In this context, Hezbollah did not need to use force to prevent the implementation of such a decision. The solid unity of the core national duo formed the foundation that made political messaging and popular backing sufficient to achieve internal deterrence. Thus, the Lebanese state came to realize that attempting to impose a decision embodying “Israel’s” interests and ambitions by force could explode the country, and that failure to implement it would be less costly than confrontation. Here again, “Israel’s” bets failed.

Management Instead of Collapse

One of the most prominent elements of the anti-resistance narrative has been the attempt to promote the idea that the resistance’s abstention from responding to strikes signifies a loss of legitimacy and popular support. This approach overlooks the fact that responsibility for protecting sovereignty and preventing aggression lies, first and foremost, with the state, and that the resistance’s historical role in filling the vacuum left by the absence of the state neither negates nor cancels this principle.

Moreover, a decline in the level of deterrence does not necessarily mean the loss of defensive capability in the face of any potential occupation. Hezbollah’s restraint is the result of cost–benefit calculations in the broad strategic sense, not the outcome of incapacity or collapse.

Thus, a strained equation takes shape: “Israel” strikes without a decisive horizon, while Hezbollah, for now, is keen to avoid comprehensive escalation, managing the scene through a calculated approach based on adherence to fundamentals, maintaining relative deterrence, safeguarding internal stability, refusing to retreat under pressure and attrition, and simultaneously continuing recovery and reconstruction.

The U.S. administration, like “Israel”, has collided with an internal reality that cannot be bypassed, as the equations and balances of power in Lebanon have limited its range of options. The coming phase may witness an escalation in field pressure or political intimidation as part of exhausting diplomatic options before any decisive decision is reached. However, building on such indicators remains premature so long as the balance of power has not fundamentally changed.

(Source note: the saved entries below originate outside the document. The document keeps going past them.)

Machine-learning estimates, not calculations

sapphire (Al2O3), F_O-Sc_Al pair by ML-predicted HSE06 (remark: shallow levels aren't counted) → +1/-1 ionization level above the VBM 6.97 eV
wurtzite GaN (P63mc), Cd_Ga-Y_Ga complex by estimated HSE06 (remark: shallow levels aren't counted) → +1/0 ionization level above the VBM 0.01 eV
monoclinic HfO2, complex of La on the Hf site and a V_Hf vacancy by surrogate HSE06 (remark: shallow levels aren't counted) → thermodynamic charge transition level (-3/-5) from the valence band 2.56 eV
wurtzite AlN (P63mc), complex of Se on the N sublattice and the As_N substitutional defect at nearest-neighbour separation by surrogate HSE06 (remark: shallow levels aren't counted) → thermodynamic charge transition level (+1/0) from the valence band 5.18 eV
monoclinic ZrO2, Cl on O's site next to Zr on O's site by surrogate HSE06 (remark: shallow levels aren't counted) → +7/+5 ionization level above the VBM 2.08 eV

Likewise, “Israeli” planners bet that the scale of destruction and losses would lead to a reversal within Hezbollah’s support base. What occurred, however, was far more complex. Yes, there is fatigue, anger, and criticism, but this has not turned into a collective rejection of the resistance option. The environment, despite its exhaustion, sees no alternative capable of protecting it or filling the vacuum, and understands that abandoning the resistance would mean risking Lebanon and its own very existence.

Here lies yet another failure: “Israel” succeeded in inflicting pain on the environment, but failed to break the bond between it and the resistance, or to produce an alternative political and social environment capable of playing the same role.

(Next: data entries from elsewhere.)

Estimated by a model fitted to DFT

rhombohedral LaAlO3 (R-3c), Cl on O's site next to Ga on La's site | estimated HSE06 hybrid DFT (remark: shallow levels aren't counted) | transition level above valence band (+3/+2): 0.11 eV
4H-SiC (P63mc), Bi on Si's site next to a vacancy of C | ML-predicted HSE06 hybrid DFT | binding energy (positive if they attract) (Bi_Si(+1) + v_C(0) → Bi_Si–v_C(+1)): 2.58 eV
rutile GeO2 (No. 136), complex formed by a Mn interstitial and C substituting for O | ML-predicted HSE06 hybrid DFT | binding energy (positive if they attract) (C_O(+1) + Mn_i(+2) → C_O–Mn_i(+3)): 1.79 eV
α-Al2O3 (R-3c), Cd on Al's site next to Cl on O's site | ML-estimated HSE06 hybrid DFT | binding energy (positive if they attract) (Cd_Al(-1) + Cl_O(+1) → Cd_Al–Cl_O(0)): 0.85 eV
Si2N2O (No. 36), complex formed by the Si vacancy and Se substituting for N | estimated HSE06 hybrid DFT | binding energy (positive if they attract) (Se_N(+1) + v_Si(-2) → Se_N–v_Si(-1)): 4.47 eV
diamond cubic Si (No. 227), complex formed by a substitutional Pt dopant and a substitutional Ag dopant | ML-HSE06 hybrid DFT (remark: shallow levels aren't counted) | transition level above valence band (0/-1): 0.62 eV
HfO2 (Pca21), Fe on Hf's site next to S on O's site | surrogate HSE06 hybrid DFT | binding energy (positive if they attract) (Fe_Hf(+1) + S_O(+6) → Fe_Hf–S_O(+7)): 1.12 eV
HfSiO4 (No. 141), complex formed by a Na interstitial and a Mn interstitial | ML-estimated HSE06 hybrid DFT (remark: shallow levels aren't counted) | transition level above valence band (+1/0): 5.12 eV
ZrSiO4 (No. 141), C_i migration, zircon-type, q = 0 | estimated r2SCAN meta-GGA | migration barrier: 1.58 eV
α-quartz SiO2, complex formed by Sr substituting for Si and P substituting for Si | ML-estimated HSE06 hybrid DFT | binding energy (positive if they attract) (P_Si(+1) + Sr_Si(0) → P_Si–Sr_Si(+1)): 1.19 eV
rutile (TiO2), complex formed by a H interstitial and P substituting for Ti | ML-predicted HSE06 hybrid DFT | binding energy (positive if they attract) (Fermi level at mid-gap): 0.25 eV
YOF (No. 166), Fe_i migration, rhombohedral, q = 0 | surrogate r2SCAN meta-GGA | migration barrier: 1.63 eV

In sum, “Israel’s” failure to remove Hezbollah from the equation does not stem from a lack of force or weak tools, but from a misreading of the nature of the adversary it faces. It failed to grasp that this adversary embodies the will of a people, possesses a cohesive structure based on human resilience rather than mere institutions, and represents a defensive choice that has accumulated historical and strategic achievements over decades of conflict. This failure revealed an equation whereby military power, no matter how great, is insufficient on its own to erase the will of a people determined to defend its existence and future.

Thus, Hezbollah was not removed from the equation; rather, it succeeded in preventing its adversaries from achieving resolution and victory. In conflicts of this kind, preventing resolution is itself a strategic achievement, because it turns the adversary’s superiority into a predicament and produces equations that, to this day, remain resistant to erasure.